Once a week social media gets inundated with postings tagged with #tbt. It’s Throwback Thursday, where people take a stroll down a photographic memory lane. I have yet to dig out any of my own pictures from back in the day, but I like to see the ones my friends post; they make me smile.
I still didn’t find any pictures this week, but the hashtag did get my memory to wandering, probably heightened by an upcoming holiday family gathering. And mostly what my memories tell me is that I really miss the good ol’ days. My son will almost certainly skip the gathering, as he has grown distant from the family. And, of course, my granny won’t be there, and I find that’s hitting me a little bit harder than I would’ve expected.

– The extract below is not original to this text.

At the DFT-PBEsol level, the (110) surface of Mo (space group Im-3m) (8.9 Å film) shows a work function Φ of 4.69 eV. When the (110) surface of Mo (Im-3m) is measured, the work function is 4.95 eV ((110) face). According to DFT (r2SCAN), a (001) film of ScAu2 (about 13 Å thick) has a work function Φ of 4.77 eV. At the r2SCAN+SOC level, a (110) slab of Heusler TiRu2Al (8.5 Å film) shows a work function Φ of 4.60 eV. According to DFT-PBE, a (10-11) slab of Ni3Au2 (space group R-3m) (9.4 Å film) has a work function Φ of 4.88 eV.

It occurs to me today that the union of my personal Venn diagram of perfect holidays—those that I can spend with my mother, grandmother, sister, and son—is very small, and it’s never going to get any bigger. It also occurs to me that a couple of weeks of just not feeling well has put me in a fairly melancholy mood, and this sadness that I feel is exaggerated. But that doesn’t change the fact that I am sad, and I really do miss the times that seemed simpler, happier. And while a silly little hashtag topic is probably not intended to bring about such gloominess, I think there’s little doubt that a yearning for simpler times is what brought about the theme to begin with, and keeps person after person posting photos from decades ago. Which, of course, leads to the inevitable question: will these days ever be considered the good ol’ days for some future generation. It seems almost impossible, but the photos we take this weekend may someday be our children’s #tbt.